As we move into heavy campaigning season, let us reflect on Citizens United. Perhaps the silliest statement in the opinion written by Justice Anthony Kennedy is this:
For the reasons explained above, we now conclude that independent expenditures, including those made by corporations, do not give rise to corruption or the appearance of corruption.
The “reasons explained above” are in fact one reason: in an earlier case, Buckley v. Valeo, the Court ruled that a ban on direct contributions was justified to prevent corruption or the appearance of corruption, but that a ban on expenditures, as opposed to direct contributions, was not. Kennedy quotes Buckley:
“The absence of prearrangement and coordination of an expenditure with the candidate or his agent not only undermines the value of the expenditure to the candidate, but also alleviates the danger that expenditures will be given as a quid pro quo for improper commitments from the candidate.”
The naïveté, or something worse, of Kennedy and the concurring judge/politicians is breath-taking, as Stephen Colbert and Jon Stewart convincingly demonstrated. But this isn’t funny. There are a raft of academic studies showing that Kennedy and the rest of the CU majority are fools if they really believe what they wrote, and viciously political if they don’t. I reviewed a couple of them here, studies showing that political contributions and lobbying affect law enforcement against corporations and the humans who work for them.
Here are some more. I include some lobbying papers, because the two are closely related. I note that these papers don’t make the inane distinction between expenditures and direct contributions that Kennedy loves so much, probably because they live in the real world.

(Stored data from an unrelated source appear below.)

Ga 2.897 4.428 6.841
O 5.927 9.891 6.84
Zn 11.021 6.172 6.857
O 2.494 10.405 6.912
Zn 6.342 11.981 6.86
O 4.549 3.773 7.305
Zn 1.231 9.056 7.3
O 12.279 9.619 7.312
O 9.716 4.797 7.438
O 8.716 8.72 7.43
Zn 4.151 9.912 7.611
In 9.3 12.406 7.584
Ga 7.642 2.225 7.738
O 4.141 7.795 7.682
In 0.978 1.596 7.831
In 6.624 8.11 7.801
In 12.295 11.726 7.756
O 2.911 0.661 7.852
O 6.258 1.023 7.965
O 9.247 1.457 8.23
O 12.755 3.55 8.151
O 2.269 5.465 8.246
In 10.819 2.8 8.267
In 4.444 1.986 8.383
O 11.363 7.197 8.402
O 12.016 0.907 8.571
Zn 5.776 4.658 8.616
In 10.41 9.107 8.599
O 7.528 11.766 8.635
O 6.917 6.216 8.674
Ga 8.532 5.193 8.838
O 10.484 11.233 8.827
O 7.498 3.626 8.917
Ga 2.976 7.065 8.918
O 1.44 8.118 9.055
Zn 0.799 4.69 9.29
O 4.15 10.892 9.295
O 0.835 11.725 9.447
Ga 12.686 7.511 9.621
Ga 6.453 12.905 9.737
In 2.886 12.526 9.807
O 6.313 8.743 9.874
O 4.725 3.559 9.993
O 4.729 0.767 10.114
O 1.517 1.463 10.082
O 10.292 3.702 10.146
Zn 8.131 10.673 10.161
O 9.057 8.974 10.261
O 8.986 6.013 10.419
O 11.899 9.015 10.354
In 12.597 0.405 10.547
O 3.793 6.53 10.47
Ga 5.203 10.064 10.538
Zn 0.438 10.229 10.535
O 12.8 5.938 10.551
O 7.377 1.188 10.78
O 1.889 4.331 10.94
Ga 3.722 4.736 10.931
In 7.651 7.5 10.979
O 6.4 11.411 11.025
In 8.77 2.64 11.102
O 10.554 1.08 11.307
In 10.719 5.372 11.463
In 5.62 2.226 11.598
O 11.982 11.604 11.681
O 7.061 3.764 11.825
O 4.052 9.303 11.771
In 10.307 9.201 11.938
O 9.021 11.178 11.922
O 2.901 12.269 11.913
In 1.726 2.446 11.963
Ga 0.87 5.459 12.193
Ga 10.318 12.361 12.164
O 1.197 9.914 12.316
O 0.06 1.333 12.51
O 6.374 6.748 12.514
In 4.103 7.223 12.503
O 10.861 7.202 12.454
Ga 2.91 10.522 12.551
O 3.669 2.415 12.673
O 4.321 5.034 12.661
O 12.206 4.692 12.823
Zn 7.206 11.923 12.829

I found all of these papers at SSRN. Quotes are from the abstracts; I haven’t read the papers.
Overall, the results suggest that corporate political contributions cause an increase in the equity value of the contributing firms, and the valuation effects of these contributions are larger for firms that make larger contributions as well as for firms more affected by government policies.

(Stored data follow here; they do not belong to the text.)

Sc 3.254 3.754 5.016
Sc 1.673 0.955 5.065
Sc 4.892 0.964 5.06
Sc 6.502 3.774 5.09
Sc 9.758 3.78 5.064
Sc 4.9 6.547 5.092
Sc 8.125 6.562 5.068
Sc 11.376 6.564 5.059
C 3.265 1.878 6.431
C 6.499 1.876 6.444
C 11.357 4.693 6.429
C 12.978 7.494 6.439
C 9.743 1.884 6.452
C 4.882 4.685 6.477
C 8.121 4.698 6.469
C 6.511 7.488 6.468
C 9.745 7.494 6.471
Al 3.263 0.015 7.25
Al 6.506 0.013 7.232
Al 4.862 2.819 7.249
Al 3.254 5.607 7.245
Al 0.024 0.021 7.266
Al 1.646 2.822 7.263
Al 8.128 2.815 7.266
Al 6.51 5.63 7.294
Al 9.743 5.622 7.253
O 3.247 0.02 9.034
O 6.483 0.001 9.023
O 4.838 2.821 9.037
O 1.813 2.919 8.994
O 7.921 2.898 9
O 3.24 5.588 9.033
O 9.74 5.606 9.037
O 4.847 8.213 9
O 6.492 5.62 9.079
Sc 6.447 1.918 9.996
Sc 12.981 7.429 10
Sc 3.141 1.88 10.148
Sc 8.154 4.61 10.112
Sc 11.302 4.585 10.149
Sc 4.855 4.676 10.139
Sc 9.686 7.465 10.1
Sc 6.45 7.565 10.111

O in place of one Sc atom (Al18C18O19Sc17, charge -3), loosely relaxed in r2SCAN+rVV10:
72
Lattice="9.7178 0 0 4.8589 8.4158 0 0 0 10.1613" pbc="T T T"
Sc 6.54 1.872 0.022
Sc 8.122 4.608 0.029
Sc 11.292 4.627 0.021
Sc 9.71 7.485 0.03
Sc 12.976 7.547 0.021
O 1.248 1.102 0.247
C 4.842 0.933 1.42
C 6.468 3.746 1.414
C 3.224 3.759 1.436
C 4.845 6.569 1.436
C 8.097 6.561 1.418
C 11.311 6.562 1.433
C 8.024 0.903 1.508
C 9.704 3.827 1.511
C 1.63 0.949 1.682
Al 6.442 0.004 2.211
Al 9.643 0.06 2.218
Al 4.845 2.803 2.187
Al 8.171 2.761 2.152
Al 11.26 2.87 2.226
Al 6.472 5.626 2.178
Al 9.699 5.643 2.216
Al 12.934 5.635 2.187
Al 8.139 8.389 2.212
O 3.214 0.014 3.999
O 6.412 0 4.011
O 9.689 0.002 4.027
O 4.843 2.82 3.994
O 8.079 2.818 3.987
O 11.326 2.833 4.03
O 6.462 5.616 3.984
O 12.944 5.62 3.989
O 9.684 5.665 4.015
Sc 8.066 0.951 5.045
Sc 1.606 0.955 5.085
Sc 4.842 0.958 5.081
Sc 3.223 3.764 5.075
Sc 6.481 3.754 5.064
Sc 9.696 3.773 5.052
Sc 4.845 6.563 5.067
Sc 8.075 6.564 5.077
Sc 11.319 6.565 5.07
C 3.224 1.87 6.449
C 11.307 4.705 6.427
C 6.471 7.49 6.448
C 12.918 7.489 6.417
C 6.452 1.878 6.456
C 9.698 1.877 6.5
C 4.836 4.685 6.499
C 8.079 4.691 6.456
C 9.695 7.489 6.486
Al 3.228 0.008 7.283
Al 6.464 0.01 7.272
Al 4.835 2.809 7.301
Al 8.078 2.816 7.291
Al 11.327 2.841 7.266
Al 6.463 5.627 7.293
Al 9.7 5.619 7.281
Al 12.924 5.634 7.296
Al 14.542 8.402 7.261
O 1.944 3.09 8.935
O 4.769 7.959 8.919
O 7.88 2.926 9.016
O 6.478 0.013 9.054
O 4.846 2.789 9.079
O 6.487 5.616 9.07
O 9.707 5.606 9.062
O 12.909 5.635 9.076
O 8.14 8.395 9.054
Sc 4.823 4.678 10.128
Sc 6.406 7.53 10.141
Sc 3.117 1.885 10.155

O in place of one Sc atom (Al18C18O19Sc17, charge -5), loosely relaxed in r2SCAN+rVV10:
72
Lattice="9.7178 0 0 4.8589 8.4158 0 0 0 10.1613" pbc="T T T"
Sc 6.522 1.873 0.047
Sc 4.808 4.693 0.003
Sc 8.111 4.628 0.058
Sc 11.284 4.677 0.122
Sc 12.919 7.515 0.121
Sc 9.728 7.469 0.154
C 6.451 3.756 1.423
C 1.653 0.913 1.475
C 4.842 0.939 1.464
C 8.013 0.919 1.54
C 3.218 3.75 1.455
C 9.687 3.822 1.532
C 4.84 6.563 1.455
C 8.087 6.557 1.468
C 11.313 6.557 1.538
Al 3.224 0.01 2.208
Al 9.702 0.093 2.152
Al 4.814 2.797 2.198
Al 8.146 2.776 2.184
Al 11.256 2.775 2.154
Al 12.951 5.617 2.245
Al 6.46 5.654 2.195
Al 6.442 0.026 2.279
Al 9.675 5.628 2.284
O 9.7 0.016 3.992
O 4.847 2.831 4.007
O 8.054 2.83 4.008
O 11.317 2.817 3.992
O 6.449 5.608 4.003
O 12.949 5.613 4.032
O 8.104 8.414 4.018
O 6.418 0.008 4.062
O 9.681 5.652 4.064
Sc 1.612 0.95 5.01
Sc 4.832 0.947 5.141
Sc 8.09 0.937 5.119
Sc 3.193 3.76 5.133
Sc 6.469 3.762 5.061
Sc 9.719 3.759 5.127
Sc 4.83 6.597 5.135
Sc 8.083 6.582 5.148
Sc 11.32 6.565 5.128
C 3.247 1.896 6.416
C 9.653 1.902 6.439
C 6.456 7.456 6.414
C 6.449 1.879 6.497
C 4.826 4.694 6.538
C 8.073 4.694 6.499
C 11.302 4.685 6.473
C 9.678 7.498 6.526
C 12.925 7.499 6.466
Al 6.457 0.003 7.326
Al 4.84 2.821 7.304
Al 8.059 2.827 7.306
Al 6.455 5.621 7.307
Al 9.704 5.626 7.33
Al 12.91 5.639 7.349
Al 0.144 0.117 7.415
Al 3.077 0.095 7.394
Al 1.591 2.626 7.404
O 1.617 0.927 8.388
O 7.886 2.924 9.038
O 1.932 3.25 8.999
O 4.62 7.913 9.001
O 6.482 0.009 9.109
O 4.827 2.785 9.084
O 6.479 5.649 9.085
O 9.71 5.604 9.112
O 12.892 5.645 9.129
O 8.375 8.269 9.119
Sc 3.03 1.847 10.011
Sc 6.391 7.664 10.025

O in place of one Sc atom (Al18C18O19Sc17, charge -2, atomic moments summing to 0.6 μB), loosely relaxed in r2SCAN+rVV10:
72
Lattice="9.7178 0 0 4.8589 8.4158 0 0 0 10.1613" pbc="T T T"
Sc 8.124 4.609 0.017
Sc 11.283 4.622 0.011
Sc 9.702 7.471 0.007
O 1.343 1.15 0.279
C 4.811 0.94 1.424
C 3.213 3.732 1.425
C 6.463 3.742 1.411
C 4.838 6.555 1.434
C 8.09 6.556 1.409
C 11.306 6.558 1.431
C 8.01 0.905 1.508
C 9.696 3.822 1.498
C 1.592 0.938 1.671
Al 4.837 2.809 2.192
Al 8.153 2.773 2.165
Al 11.237 2.875 2.234
Al 6.469 5.613 2.184
Al 9.691 5.638 2.217
Al 12.919 5.617 2.188
Al 8.129 8.347 2.233
Al 11.281 8.4 2.223
Al 14.431 8.403 2.249
O 3.205 0.007 4.005
O 6.414 -0.001 4.012
O 9.7 0 4.03
O 4.842 2.819 3.991
O 8.077 2.814 3.99
O 11.322 2.828 4.029
O 6.46 5.618 3.983
O 12.944 5.618 3.984
O 9.681 5.663 4.012
Sc 1.607 0.955 5.103
Sc 4.841 0.958 5.082
Sc 8.065 0.952 5.064
Sc 3.226 3.765 5.07
Sc 6.478 3.756 5.062
Sc 9.696 3.775 5.056
Sc 4.844 6.555 5.086
Sc 8.073 6.558 5.087
Sc 11.321 6.561 5.073
C 11.308 4.702 6.425
C 12.923 7.488 6.435
C 3.229 1.872 6.454
C 6.457 1.878 6.455
C 9.699 1.878 6.5
C 4.836 4.687 6.5
C 8.077 4.688 6.459
C 6.466 7.489 6.462
C 9.696 7.487 6.485
Al 3.23 0.005 7.278
Al 6.461 0.011 7.271
Al 4.846 2.815 7.283
Al 8.082 2.817 7.291
Al 11.328 2.842 7.26
Al 6.465 5.625 7.294
Al 9.7 5.616 7.274
Al 12.921 5.627 7.294
Al 14.544 8.41 7.279
O 1.966 3.098 8.925
O 7.896 2.922 9.02
O 4.777 8.03 8.962
O 6.468 0.018 9.059
O 4.878 2.806 9.066
O 6.484 5.63 9.076
O 9.705 5.606 9.059
O 12.916 5.642 9.079
O 8.149 8.398 9.052
Sc 3.213 1.934 10.068
Sc 4.845 4.703 10.117
Sc 6.415 7.548 10.137
Sc 6.562 1.889 10.159
Sc 12.955 7.533 10.15

O in place of one Sc atom (Al18C18O19Sc17, charge -4, atomic moments summing to 0.6 μB), loosely relaxed in r2SCAN+rVV10:
72
Lattice="9.7178 0 0 4.8589 8.4158 0 0 0 10.1613" pbc="T T T"
Sc 6.517 1.89 0.011
Sc 8.106 4.632 0.026
Sc 11.293 4.679 0.102
Sc 9.736 7.46 0.124
Sc 12.926 7.501 0.093
C 6.448 3.758 1.42
C 1.652 0.918 1.472
C 4.845 0.945 1.474
C 8.022 0.927 1.524
C 3.219 3.751 1.452
C 9.689 3.82 1.523
C 4.839 6.562 1.455
C 8.092 6.559 1.459
C 11.324 6.558 1.546
Al 9.702 0.058 2.179
Al 4.807 2.802 2.21
Al 8.118 2.794 2.197
Al 11.252 2.775 2.161
Al 6.457 5.649 2.2
Al 8.072 8.403 2.221
Al 6.423 0.009 2.293
Al 9.659 5.626 2.291
Al 12.952 5.604 2.259
O 9.695 0.014 4
O 4.848 2.832 4.012
O 8.049 2.829 4.007
O 11.313 2.816 3.989
O 6.451 5.606 4.002
O 12.951 5.613 4.039
O 8.101 8.412 4.02
O 6.429 0.014 4.063
O 9.68 5.651 4.062
Sc 1.612 0.952 5.017
Sc 4.828 0.946 5.146
Sc 8.091 0.942 5.137
Sc 3.19 3.756 5.135
Sc 6.469 3.762 5.071
Sc 9.718 3.76 5.131
Sc 4.833 6.594 5.144
Sc 11.32 6.563 5.133
Sc 8.084 6.582 5.155
C 3.245 1.896 6.421
C 9.656 1.906 6.438
C 6.458 7.459 6.421
C 6.446 1.878 6.507
C 4.825 4.691 6.546
C 8.073 4.694 6.508
C 11.3 4.683 6.475
C 9.68 7.498 6.531
C 12.926 7.5 6.474
Al 6.456 0.002 7.327
Al 4.835 2.819 7.304
Al 8.063 2.825 7.302
Al 6.455 5.624 7.303
Al 9.706 5.626 7.326
Al 12.909 5.637 7.343
Al 0.142 0.122 7.407
Al 3.084 0.096 7.39
Al 1.589 2.629 7.402
O 1.618 0.926 8.394
O 7.899 2.917 9.04
O 1.94 3.252 8.998
O 4.62 7.926 8.999
O 6.48 0.007 9.116
O 4.828 2.788 9.09
O 9.714 5.607 9.116
O 12.893 5.646 9.13
O 6.482 5.655 9.088
O 8.38 8.282 9.124
Sc 3.033 1.853 9.986
Sc 6.398 7.673 9.989
Sc 4.814 4.7 10.145

O in place of one Al atom (Al17C18O19Sc18, charge -1), loosely relaxed in r2SCAN+rVV10:
72
Lattice="9.7178 0 0 4.8589 8.4158 0 0 0 10.1613" pbc="T T T"
Sc 11.337 4.686 0
Sc 9.709 7.502 0.021
Sc 9.725 1.844 0.081
Sc 6.435 7.538 0.08
Sc 12.98 7.534 0.064
C 1.776 1.039 1.337
C 4.868 0.945 1.397
C 7.956 1.027 1.357
C 6.48 3.744 1.394
C 3.25 3.751 1.401
C 9.724 3.759 1.431
C 4.838 6.417 1.413
C 8.086 6.557 1.447
C 11.349 6.556 1.445
O 4.854 7.793 1.545
Al 3.247 0.034 2.211
Al 6.466 0.024 2.216
Al 1.632 2.809 2.209
Al 4.859 2.802 2.196
Al 8.113 2.813 2.216
Al 6.537 5.548 2.242
Al 12.903 5.545 2.245
Al 9.717 5.618 2.227
O 3.256 0.016 4
O 6.46 0.013 4.004
O 4.861 2.811 3.996
O 8.092 2.828 3.999
O 11.348 2.825 3.998
O 6.491 5.598 4.013
O 9.717 5.618 4.013
O 12.94 5.597 4.018
O 9.716 0.001 4.188
Sc 1.578 0.921 5.025
Sc 8.146 0.923 5.03
Sc 4.863 6.602 5.047
Sc 4.864 0.95 5.106
Sc 3.243 3.747 5.114
Sc 6.486 3.747 5.12
Sc 9.724 3.748 5.095
Sc 8.102 6.566 5.1
Sc 11.342 6.565 5.1
C 3.24 1.877 6.521
C 6.477 1.878 6.519
C 9.717 1.885 6.502
C 4.859 4.679 6.508
C 8.1 4.681 6.497
C 11.333 4.681 6.496
C 6.486 7.482 6.504
C 9.715 7.487 6.495
C 12.948 7.484 6.503
Al 3.227 0.004 7.291
Al 6.487 0.004 7.288
Al 9.719 0.01 7.283
Al 4.858 2.816 7.281
Al 8.111 2.803 7.287
Al 11.326 2.804 7.286
Al 6.477 5.629 7.289
Al 9.718 5.62 7.293
Al 12.958 5.627 7.285
O 9.715 0.012 9.075
O 4.865 2.83 9.065
O 8.119 2.828 9.081
O 11.317 2.836 9.078
O 6.498 5.617 9.076
O 9.72 5.629 9.087
O 12.937 5.621 9.073
O 8.1 8.398 9.082
O 11.329 8.4 9.079
Sc 3.234 1.887 10.09
Sc 6.467 1.888 10.084
Sc 4.851 4.703 10.118
Sc 8.094 4.688 10.147

O in place of one Al atom (Al17C18O19Sc18, charge -3), loosely relaxed in r2SCAN+rVV10:
72
Lattice="9.7178 0 0 4.8589 8.4158 0 0 0 10.1613" pbc="T T T"
Sc 8.064 4.66 0.049
Sc 11.34 4.672 0.009
Sc 9.713 7.485 0.01
Sc 9.713 1.788 0.154
Sc 6.402 7.516 0.16
Sc 13.036 7.527 0.198
C 7.871 1.016 1.325
C 4.819 6.309 1.325
C 4.842 0.934 1.417
C 1.796 1.034 1.401
C 3.23 3.727 1.414
C 6.483 3.743 1.393
O 0.582 0.346 1.528
C 9.708 3.721 1.467
C 8.079 6.545 1.47
C 11.315 6.533 1.45
Al 6.464 0.027 2.197
Al 4.865 2.809 2.181
Al 8.045 2.762 2.197
Al 1.657 2.87 2.22
Al 3.256 5.587 2.195
Al 6.415 5.587 2.197
Al 9.704 5.602 2.222
Al 8.173 8.415 2.224
O 4.857 2.805 3.994
O 8.071 2.816 4
O 11.339 2.817 4.009
O 6.473 5.581 4
O 9.706 5.602 4.017
O 12.935 5.581 4.001
O 8.109 8.411 4.013
O 11.301 8.41 4.004
O 0.007 0.004 4.189
Sc 1.582 0.917 5.04
Sc 8.137 0.912 5.006
Sc 4.857 6.594 5.008
Sc 4.86 0.939 5.105
Sc 3.238 3.743 5.104
Sc 6.476 3.74 5.109
Sc 9.709 3.734 5.085
Sc 8.087 6.543 5.085
Sc 11.338 6.547 5.078
C 3.23 1.863 6.494
C 6.467 1.865 6.509
C 9.709 1.875 6.492
C 4.849 4.667 6.507
C 8.091 4.668 6.486
C 11.325 4.672 6.482
C 6.481 7.469 6.491
C 9.71 7.47 6.481
C 12.944 7.473 6.479
Al 4.841 2.795 7.289
Al 8.104 2.791 7.293
Al 11.321 2.796 7.29
Al 6.47 5.621 7.29
Al 9.709 5.606 7.293
Al 12.949 5.624 7.287
Al 8.083 8.406 7.291
Al 11.344 8.403 7.29
Al 14.569 8.411 7.287
O 4.806 2.775 9.05
O 0.005 0.002 9.067
O 8.117 2.825 9.071
O 11.319 2.836 9.061
O 6.505 5.615 9.067
O 9.709 5.606 9.079
O 12.91 5.615 9.06
O 8.114 8.384 9.063
O 11.319 8.372 9.064
Sc 6.485 1.856 10.109
Sc 4.848 4.693 10.111
Sc 3.228 1.865 10.155

O in place of one Al atom (Al17C18O19Sc18, charge -2, atomic moments summing to 0.7 μB), loosely relaxed in r2SCAN+rVV10:
72
Lattice="9.7178 0 0 4.8589 8.4158 0 0 0 10.1613" pbc="T T T"
Sc 11.343 4.678 0.006
Sc 9.71 7.506 0.031
Sc 9.737 1.814 0.131
Sc 6.415 7.526 0.125
Sc 13.008 7.515 0.118
C 1.784 1.071 1.326
C 7.933 1.059 1.342
C 4.865 0.943 1.402
C 6.48 3.746 1.399
C 3.248 3.754 1.408
C 9.724 3.764 1.438
C 4.846 6.364 1.401
C 8.089 6.563 1.459
C 11.345 6.561 1.458
O 4.857 7.749 1.538
Al 6.468 0.04 2.21
Al 3.234 0.054 2.202
Al 1.644 2.808 2.199
Al 4.857 2.803 2.192
Al 8.095 2.82 2.205
Al 6.523 5.548 2.226
Al 12.911 5.544 2.229
Al 9.716 5.626 2.225
O 3.256 0.021 4
O 6.462 0.019 4.005
O 4.862 2.812 3.999
O 8.09 2.831 3.997
O 11.348 2.832 3.997
O 6.491 5.599 4.007
O 9.717 5.621 4.016
O 12.943 5.601 4.011
O 9.713 0.001 4.191
Sc 1.579 0.926 5.015
Sc 8.144 0.928 5.028
Sc 4.863 6.599 5.043
Sc 4.864 0.952 5.108
Sc 9.723 3.75 5.089
Sc 3.242 3.752 5.109
Sc 6.488 3.751 5.116
Sc 8.1 6.568 5.091
Sc 11.344 6.567 5.093
C 3.241 1.88 6.514
C 6.476 1.88 6.516
C 9.717 1.886 6.494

In August 2011, the United States brought a landmark antitrust lawsuit to prevent the merger of two of the nation’s four largest mobile wireless telecommunications services providers, AT&T Inc. and T Mobile USA, Inc. But why are so many elected officials asking the Obama administration to intercede in the Department of Justice’s lawsuit to force a settlement? Why are they approving a merger that would likely lead to higher prices, fewer jobs, less innovation, and higher taxes for their constituents? Does it have anything to do with the money they are receiving from AT&T and T-Mobile?

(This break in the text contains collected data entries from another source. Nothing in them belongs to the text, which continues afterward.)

O 0.475 0.621 18.87
O 5.713 0.611 18.942
O 8.458 0.642 18.854
O 5.753 4.106 18.914
O 0.463 4.185 18.927
O 5.671 7.795 18.896
O 0.412 7.749 18.965
O 4.551 2.444 20.574
O 9.801 2.445 20.572
O 4.55 5.947 20.573
O 9.8 5.947 20.571
O 4.55 9.444 20.571
O 9.8 9.447 20.571
O 1.829 2.438 20.768
O 7.078 2.439 20.769
O 1.828 5.937 20.768
O 7.079 5.937 20.77
O 1.828 9.438 20.768
O 7.078 9.438 20.767
Hf 0.715 0.688 21.057
Hf 5.965 0.687 21.056
Hf 0.716 4.188 21.056
Hf 5.966 4.189 21.058
Hf 0.716 7.688 21.054
Hf 5.966 7.688 21.056
Hf 3.301 2.437 22.158
Hf 8.552 2.438 22.158
Hf 3.301 5.937 22.157
Hf 8.552 5.938 22.156
Hf 3.302 9.436 22.156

This Essay examines the recent lobbying efforts in the AT&T/T-Mobile merger. AT&T spent $11.69 million on political lobbying in the first six months of 2011. In addition to hefty campaign contributions, it lobbied lawmakers with $52 steaks and $15 gin-and-cucumber puree cocktails.
But lobbyists, as this Essay outlines, are not the problem. The problem is the combination of lax campaign finance rules and antitrust’s prevailing legal standard, a flexible fact-specific rule of reason.